Concepts and Types

Last week, while working in a domain that was entirely new to me, I found myself using the word concept in domain conversations more often than I expected.  For example, I said something like “So, you mentioned forward exposure cover, which I understand a bit.  It seems to be about covering financial risks? Explain this concept of covering risk a bit more”. When I realised that “forward exposure cover” was a type in the domain (i.e. a class of sorts), I thought about “risk cover” again.  Is risk cover and forward exposure cover of the same type?
I like (want?) to think not.  I have spent a lot of time in recent months working with metadata and modeling of data itself.  In that time, I came across the concept of “concept”.  A concept is an abstract thing.  It cannot be manifest in anyway and is the metadata of concrete things.  It is not part of the type hierarchy but information about the type itself.  Concepts are part of an abstract general domain, perhaps not tied to any domain at all.
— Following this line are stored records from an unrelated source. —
Q: What does vdW-DF2 give for V2O5 [P21/c]?
A: The theoretical widest gap near the Fermi level is 1.969 eV and the theoretical gap between filled and empty levels is 1.969 eV.
Experiment gives V2O5 (orthorhombic Pmmn) an optical gap of 2.11 eV (powder, 300 K, UV-vis diffuse reflectance).

Task: estimate the GAM result for the (110) Ni₃Co₂Fe₃ surface [P4mm, #99] (thickness t = 3.4 Å) (remark: doubtful: it includes the strain energy of another functional's geometry).
Answer: surface energy 2.3 J/m²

## monoclinic Pd1 Pt3 Si4 (P21/m, no. 11)
PBEsol results
energy of formation: -0.7 eV per atom

## trigonal Au1 Bi1 In1 Ni2 (P3m1, no. 156)
PBE results
density of states within about 0.4 eV of the Fermi level: 0.450 states/eV per atom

But types are part of a specific domain.

So risk exposure is the metadata concept of the type forward exposure cover (in the domain of foreign exchange).  At the same time, risk exposure is the metadata concept of the type loss coverage (in the short term insurance domain).  Both types model vastly different things in vastly different domains but share the same purpose, i.e. have the same concept.  The concept risk exposure (in my layman’s terms) deals with danger or possibility of financial loss which holds true of loss coverage and forward exposure cover.

Subconsciously, I was looking for something that I was familiar with to understand something that was completely new.  Sometimes, finding the concept for a type may be better than finding a metaphor in our quest for gaining deeper insight.  This may be more valuable if the concept is the metadata for another type in a domain in which we already have deep(er) insight.